Give again the lines of the data from its first line through the line with "Within r²SCAN+D3(BJ), the". Change nothing.
::: Given records :::
First-principles data

the orthorhombic MnNiGe (001) surface (#62) (14.0 Å thick film) was studied in PBEsol, where its vacuum work function equals 4.4 eV.
Within r²SCAN+D3(BJ), the (001) surface of SnO2 (Pnma) (5.6 Å film) is found to have an E_vac − E_CBM of 6.2 eV. In the lab, SnO2 (P42/mnm) shows an electron affinity of 4.8 eV.
Sn substituting for Sc in AlB2-type ScB2 (P6/mmm) (1 in 8) was studied in LDA, where its density of electronic states g(E) within roughly 0.4 eV on either side of the Fermi level equals 0.308 states/eV per atom.
Within PBEsol, the cubic MnFeAl2 (110) surface (#225) (4.1 Å thick film) is found to have an average nearest-neighbor distance of 2.548 Å, a distance between the top and bottom atomic planes of the slab of 2.703 Å and a minimum interatomic distance of 2.537 Å.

Simulation summary

Within EAM (force field), Al2Cu3Ti5 [P3m1] is found to have a cell volume per atom of 16.1 Å³ per atom.
Within r2SCAN+D3(BJ), Ga8Se5Te3 [P3m1] (+4.5% isotropic strain within the (0001) plane) is found to have a cell volume per atom of 28.4 Å³ per atom.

Calculated properties

[HSE06@PBE] InGa3Se4 (P3m1): computed minimum direct energy gap = 1.196 eV
[LDA (VWN)] ScAlN2 (Pmmn): computed minimum direct energy gap = 0.827 eV
[GW (G₀W₀@PBE)] cubic SrTiO3 (Pm-3m), +0.8% biaxial strain in the (001) plane: computed minimum direct energy gap = 3.520 eV; vs experiment: unstrained SrTiO3 (cubic perovskite, Pm-3m): smallest direct gap 3.75 eV
[revPBE] rutile MgF2, external pressure of 5 GPa: computed minimum direct energy gap = 7.581 eV; vs experiment: MgF2 (P42/mnm) at ambient pressure: band gap 12.2 eV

Calculated properties

AlNbO4 [P21/c], at 6 GPa
functional: GGA-PBEsol
length of lattice vector a: 4.778 Å
length of lattice vector b: 4.829 Å
lattice parameter c: 4.787 Å
ρ: 5.532 g cm⁻³
mean nearest-neighbour distance: 1.899 Å
minimum first-shell distance around O: 1.852 Å

tantalum carbide TaC [P6_3/mmc]
functional: r2SCAN meta-GGA
lowest optical phonon frequency at Γ (imaginary shown as negative): 173.4 cm^-1

Li5SbO5 [C2/m], under uniaxial strain of +3% in the [001] direction, other dimensions fixed
functional: GGA-PBEsol
remark: doubtful
hole effective mass m_h* harmonically averaged over directions: 2.178 m0

hafnium titanium silicide HfTiSi4 [F222]
functional: GGA-PBE
volume per atom: 15 Å3/atom

magnesium zinc oxide Mg3ZnO4 [P3m1], +3% (11-20) biaxial strain
functional: rigid-ion Morse (force field)
volume per atom: 12 Å3/atom

NaLiCo2O4 [Pmm2], -2.4% uniaxial strain along [001]
functional: PET-OMAD-S (machine-learned potential)
volume per atom: 9 Å3/atom

Co2InCrO5 [P63/mmc]
functional: r2SCAN meta-GGA
highest spin moment of any atom: 3.050 Bohr magnetons

BaHfO2S [P4/mmm]
functional: r2SCAN meta-GGA
effective mass of electrons: 0.40 m0

LiAgV2O4 [P2/m]
functional: PET-OMat-S (machine-learned potential)
Hill-averaged shear modulus G_H: 24.65 GPa
polycrystalline Young's modulus (Hill): 69.25 GPa
Poisson's ratio ν_H in the Hill approximation: 0.405
longitudinal wave speed c_L in a polycrystal: 5.738 km s⁻¹
aggregate shear-wave velocity V_S: 2.297 km s⁻¹
Θ_D (elastic): 334.0 K

HfZrCN [R3m], -0.75% (0001) biaxial strain
functional: GGA-PBEsol
mean density of states in a window of roughly ±0.2 eV centred on E_F: 0.241 states/eV per atom
⟨v_F⟩: 8.467 10⁵ m/s
strain energy E_s: 2.274 meV/atom
average in-plane stress (tensile positive): -4.155 GPa

CuAl2 intermetallic [I4/mmm]
functional: GGA-PBEsol
bulk modulus B_0: 104 GPa
experimental value: CuAl2 (I4/mcm): bulk modulus 117 GPa (powder, equation of state fit)

Ti2SiO6 [C2], -3% [001] uniaxial strain
functional: GGA-PBE
volume per atom: 16 Å3/atom

Mg2AsCl [R3m]
functional: vdW-DF
Hill-averaged shear modulus G_H: 10.95 GPa
polycrystalline Young's modulus (Hill): 29.29 GPa
stiffness matrix element C11: 63.13 GPa
stiffness matrix element C12: 37.99 GPa
stiffness matrix element C13: 15.72 GPa
stiffness matrix element C33: 32.09 GPa

LuZrPt4 intermetallic [F-43m]
functional: GGA-PBEsol
ρ: 16.65 g cm⁻³
mean nearest-neighbour distance: 2.794 Å
length of lattice vector a: 7.474 Å
Lu-site bond length averaged over the 16 nearest neighbours: 3.133 Å

indium gallium zinc oxide InGaZnO4 [R3m], +3% [0001] uniaxial strain
functional: GGA-PBEsol
remark: doubtful
hole effective mass m_h* harmonically averaged over directions: 0.970 m0

WMoSe2Te2 [P3m1], -1.5% uniaxial strain along [11-20]
functional: rev-vdW-DF2
mean transverse strain ε_trans: 0.280 %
:::
Task solution:
First-principles data

the orthorhombic MnNiGe (001) surface (#62) (14.0 Å thick film) was studied in PBEsol, where its vacuum work function equals 4.4 eV.
Within r²SCAN+D3(BJ), the (001) surface of SnO2 (Pnma) (5.6 Å film) is found to have an E_vac − E_CBM of 6.2 eV. In the lab, SnO2 (P42/mnm) shows an electron affinity of 4.8 eV.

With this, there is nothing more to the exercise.